Our History

This fellowship of Christians was organized as a local church on January 11, 1835, in the home of Alexander Shaw, one of the early Scot-Irish settlers in North Mississippi. Originally the church was named Neriah Church, but shortly thereafter it was re-designated Ebenezer Church. In 1836 members migrated to this area, and on Jan 11, 1841, the church was renamed College Presbyterian Church in recognition of the founding of the North Mississippi College. In 1842 the congregation paid $400 for 23 acres on which to construct a public place of worship. The sanctuary, built in 1844 under the direction of Francis Timmons, is the oldest Presbyterian structure in North Mississippi and the oldest church building of any denomination in the Oxford area.

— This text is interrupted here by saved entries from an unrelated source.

Simulation summary

Zn₂SnSiAs₄ (I-42m)
functional: r2SCAN+SOC
calculated band gap E_g: 0.30 eV

Al₂LaInSi (I4mm)
functional: HSE06
calculated band gap E_g: 0.00 eV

Computed values

formula & space group & case & theory & remark & surface energy [J/m2] & lab value \\
\hline
monoclinic RbZnInAs$_2$(100) surface & C2/m, no. 12 & thickness t = 6.7 Å & r2SCAN+D4+SOC & doubtful: it includes the strain energy of another functional's geometry & 0.43 & - \\
CaMnRuGe2 & I-4m2 & (100) surface, 6.0 Å film & PET-OMat-S (machine-learned potential) & - & 1.39 & - \\
rhombohedral In$_2$Al$_3$P$_3$Sb$_2$(11-20) surface & R3m, no. 160 & thickness t = 6.2 Å & HISS & doubtful: it includes the strain energy of another functional's geometry & 0.68 & - \\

Constructed of bricks fired on the site, the building was completed in 1846 at a total cost of $2,809.75. The pulpit, the pews, and the pew gates are the original furnishings. Events of interest include the encampment on these grounds by Union troops of Generals Grant and Sherman, and the marriage of author William Faulkner. The church cemetery contains a number of unmarked Union soldiers’ graves, along with slave burial sites and many Confederate soldiers’ burial sites. The Session’s original Minutes, dating back to the 1835 organizational meeting, are safeguarded in a local bank.